Like every ethical hunter in the Western World, Andrew Venables wants a clean kill. The firearms expert reckons the bullet that does that best is not made of lead. It’s made of copper – because it’s such a fast bullet.
“Having spent a lot of time shooting lead bullets, particularly with boat tails, you end up with this situation: you find a piece of copper in the animal and not far from it you find a little mushroom back end of the lead bullet. This is called bullet separation and is what relatively inexpensive hunting bullets do. Now, if you pulled this out of a dead animal you could fairly ask the question: what stage in the animal’s instant death did the bullet fail? it killed the animal. But, technically speaking, the bullet fell apart.”

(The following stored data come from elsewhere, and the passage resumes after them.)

Relaxed structures: Na(110) on BaO-ended BaZrO3(001) (cubic perovskite structure)

The metal film is strained to fit the substrate, and the learned potential PET-MAD placed it. DFT then relaxed the substrate's upper half and the film's two nearest planes, with the rest of the film rigid.

The interface (10 Ba, 28 Na, 30 O and 10 Zr atoms), relaxed in r2SCAN+rVV10:
78
Lattice="4.1933 4.1933 0 -12.5798 8.3866 0 0 0 29.0855" pbc="T T F"
Zr -2.096 2.097 5.516
O 0 2.097 5.503
Zr 2.097 2.097 5.516
O -6.29 4.193 5.5
O -2.097 4.193 5.5
O 2.096 4.193 5.5
O -8.387 6.29 5.503
Zr -6.29 6.29 5.516
O -4.193 6.29 5.503
Zr -2.096 6.29 5.516
O 0 6.29 5.503
O -10.483 8.386 5.5
O -6.29 8.386 5.5
O -8.387 10.483 5.503
Zr -6.29 10.483 5.516
Ba 0 0 7.491
O -2.097 2.097 7.491
O 2.097 2.097 7.491
Ba -4.193 4.193 7.491
Ba 0 4.193 7.491
O -6.29 6.29 7.491
O -2.097 6.29 7.491
Ba -8.387 8.387 7.491
Ba -4.193 8.387 7.491
O -6.29 10.483 7.491
O -0.004 2.097 9.625
O -6.289 4.192 9.631
O -2.098 4.195 9.63
O 2.096 4.197 9.625
O -8.383 6.289 9.625
O -4.192 6.289 9.631
O -0.001 6.291 9.631
O -6.289 8.383 9.625
Zr -2.098 2.098 9.657
Zr 2.092 2.101 9.658
Zr -6.289 6.289 9.657
Zr -2.097 6.29 9.652
O -10.483 8.386 9.652
O -8.387 10.483 9.652
Zr -6.285 10.479 9.658
Ba -4.193 4.194 11.547
Ba -0.007 4.2 11.544
Ba -4.187 8.38 11.544
Ba 0 0 11.551
Ba -8.387 8.387 11.551
O -2.11 2.11 11.707
O 2.056 2.137 11.698
O -6.277 6.277 11.707
O -2.096 6.289 11.701
O -6.25 10.443 11.698
Na 1.954 2.239 13.998
Na -2.096 6.29 14.023
Na -6.148 10.343 13.997
Na -2.158 2.16 14.074
Na -6.228 6.228 14.073
Na -8.517 8.517 15.727
Na -8.254 12.451 15.726
Na -3.915 8.111 16.446
Na -0.28 4.477 16.454
Na -4.193 4.197 16.722
Na -1.514 1.525 17.929
Na -6.867 6.866 17.93
Na -10.345 10.344 17.886
Na -6.424 10.627 17.887
Na -2.682 2.706 20.686
Na 0.912 3.305 20.686
Na -5.677 5.702 20.686
Na -2.083 6.301 20.686
Na -8.673 8.697 20.686
Na -5.079 9.296 20.686
Na -8.074 12.291 20.686
Na -1.185 1.209 23.663
Na -4.18 4.204 23.663
Na -0.586 4.803 23.663
Na -7.175 7.199 23.663
Na -3.581 7.798 23.663
Na -10.17 10.194 23.663
Na -6.576 10.793 23.663

The strained film alone (28 Na atoms), relaxed in r2SCAN+rVV10:
28
Lattice="4.1933 4.1933 0 -12.5798 8.3866 0 0 0 29.0855" pbc="T T F"
Na 0.852 3.346 14.231
Na -5.04 9.237 14.229
Na -2.094 6.292 14.321
Na -2.736 2.742 14.71
Na -5.645 5.648 14.708
Na -8.647 8.652 14.696
Na -8.122 12.317 14.695
Na -0.588 4.788 17.357
Na -3.597 7.796 17.356
Na -10.229 10.233 17.519
Na -6.536 10.739 17.518
Na -1.218 1.226 17.668
Na -4.189 4.195 17.677
Na -7.161 7.165 17.665
Na -2.682 2.706 20.686
Na 0.912 3.305 20.686
Na -5.677 5.702 20.686
Na -2.083 6.301 20.686
Na -8.673 8.697 20.686
Na -5.079 9.296 20.686
Na -8.074 12.291 20.686
Na -1.185 1.209 23.663
Na -4.18 4.204 23.663
Na -0.586 4.803 23.663
Na -7.175 7.199 23.663
Na -3.581 7.798 23.663
Na -10.17 10.194 23.663
Na -6.576 10.793 23.663

The substrate's slab alone (10 Ba, 30 O and 10 Zr atoms), relaxed in r2SCAN+rVV10:
50
Lattice="4.1933 4.1933 0 -12.5798 8.3866 0 0 0 29.0855" pbc="T T F"
Zr -2.096 2.097 5.516
O 0 2.097 5.502
Zr 2.097 2.097 5.516
O -6.29 4.193 5.5
O -2.097 4.193 5.5
O 2.096 4.193 5.5
O -8.387 6.29 5.502
Zr -6.29 6.29 5.516
O -4.193 6.29 5.502
Zr -2.096 6.29 5.516
O 0 6.29 5.502
O -10.483 8.386 5.5
O -6.29 8.386 5.5
O -8.387 10.483 5.502
Zr -6.29 10.483 5.516
Ba 0 0 7.491
O -2.097 2.097 7.491
O 2.097 2.097 7.491
Ba -4.193 4.193 7.491
Ba 0 4.193 7.491
O -6.29 6.29 7.491
O -2.097 6.29 7.491
Ba -8.387 8.387 7.491
Ba -4.193 8.387 7.491
O -6.29 10.483 7.491
O 0 2.095 9.644
O -6.29 4.193 9.643
O -2.096 4.193 9.643
O 2.097 4.193 9.644
O -8.386 6.289 9.644
O -4.193 6.289 9.644
O 0 6.288 9.644
O -10.483 8.386 9.643
O -6.29 8.386 9.643
O -8.386 10.482 9.644
Zr -2.098 2.101 9.67
Zr 2.095 2.1 9.67
Zr -6.291 6.294 9.67
Zr -2.098 6.294 9.67
Zr -6.291 10.487 9.67
Ba -0.006 0.019 11.555
Ba -4.2 4.212 11.555
Ba -0.007 4.212 11.555
Ba -8.393 8.405 11.555
Ba -4.2 8.405 11.555
O -2.091 2.08 11.696
O -6.284 6.273 11.696
O -2.091 6.273 11.696
O -10.477 10.467 11.696
O -6.284 10.467 11.696

The strained film alone (28 Na atoms), relaxed in r2SCAN+rVV10:
28
Lattice="4.1933 4.1933 0 -12.5798 8.3866 0 0 0 29.0855" pbc="T T F"
Na -2.82 2.837 13.921
Na 0.775 3.436 13.921
Na -5.815 5.832 13.921
Na -2.22 6.431 13.921
Na -8.81 8.827 13.921
Na -5.216 9.426 13.921
Na -8.211 12.422 13.921
Na -1.322 1.339 16.897
Na -4.317 4.335 16.897
Na -0.723 4.934 16.897
Na -7.312 7.33 16.897
Na -3.718 7.929 16.897
Na -10.308 10.325 16.897
Na -6.713 10.924 16.897
Na -2.82 2.837 19.873
Na 0.775 3.436 19.873
Na -5.815 5.832 19.873
Na -2.22 6.431 19.873
Na -8.81 8.827 19.873
Na -5.216 9.426 19.873
Na -8.211 12.422 19.873
Na -1.322 1.339 22.85
Na -4.317 4.335 22.85
Na -0.723 4.934 22.85
Na -7.312 7.33 22.85
Na -3.718 7.929 22.85
Na -10.308 10.325 22.85
Na -6.713 10.924 22.85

The company that solved this problem is Nosler. “A long time ago – probably 40 years ago – Nosler came up with the ‘partition’,” says Andrew. “It’s one of the ways of getting around this total destruction of a lead bullet. RWS also produced the H-Mantel. It’s a copper jacket in two parts. There’s a hard lead slug in the back, a copper jacket separating in the middle and soft lead in the top. The bullet is formed around the soft lead so the front end is designed, basically, to blow up.”
Andrew shows what remains of a bullet like this after it has been shot. “You can see that the front end’s gone, so 40% of the bullet weight is in the animal somewhere.
“This was a shot that was put into an animal that had been wounded some years ago. This is a .308 lead bullet with a plastic tip that was designed to expand. Shooting it at more than 400 yards at an animal that was going away with a broken leg, you can see it hasn’t really expanded much at all. That’s what we call ‘under-expanded’.”
Andrew finds that copper bullets perform better in these circumstances. He points to a Barnes TSX he extracted from a fallow deer he shot.
“It was shot at a quartering angle,” he says. “Normally, you can’t recover these because they go through, basically.
“It hit the bones but still retained more than 90% of its weight. Just one of the little petals snapped off. This is classic performance You will see this with the majority of brands of copper bullet you can buy.” Andrew says that the Hornady GMX and Barnes TTSX do the same. The bullet hits that animal at between 2,200 and 3,500 feet per second and only a couple of ‘petals’ of copper snap off as the bullet expands.
Andrew shows off a bullet he extracted from a kudu where the petals are so pronounced they are almost like rotor blades. ”Bear in mind that this is going into the animal rotating at between 25,000 and 30,000rpm. For examples of this in slow motion, Google ‘copper bullets ballistic media’.
For Andrew, add this effect to the rapid expansion and tremendous energy dump of a copper bullet and it beats a .308 round with a 170 or 180-grain bullet that, says Andrew “isn’t terribly quick”.
“If you’re shooting a wild boar in the shoulder with it, or a big red European stag, or a big African antelope, it performs well. But if you
put it into a roe deer in English woodland you can get insufficient expansion and not quite enough of an energy dump.
The future is – as they shotgun cartridge manufacturers have discovered with steel shot – basically down to speed.”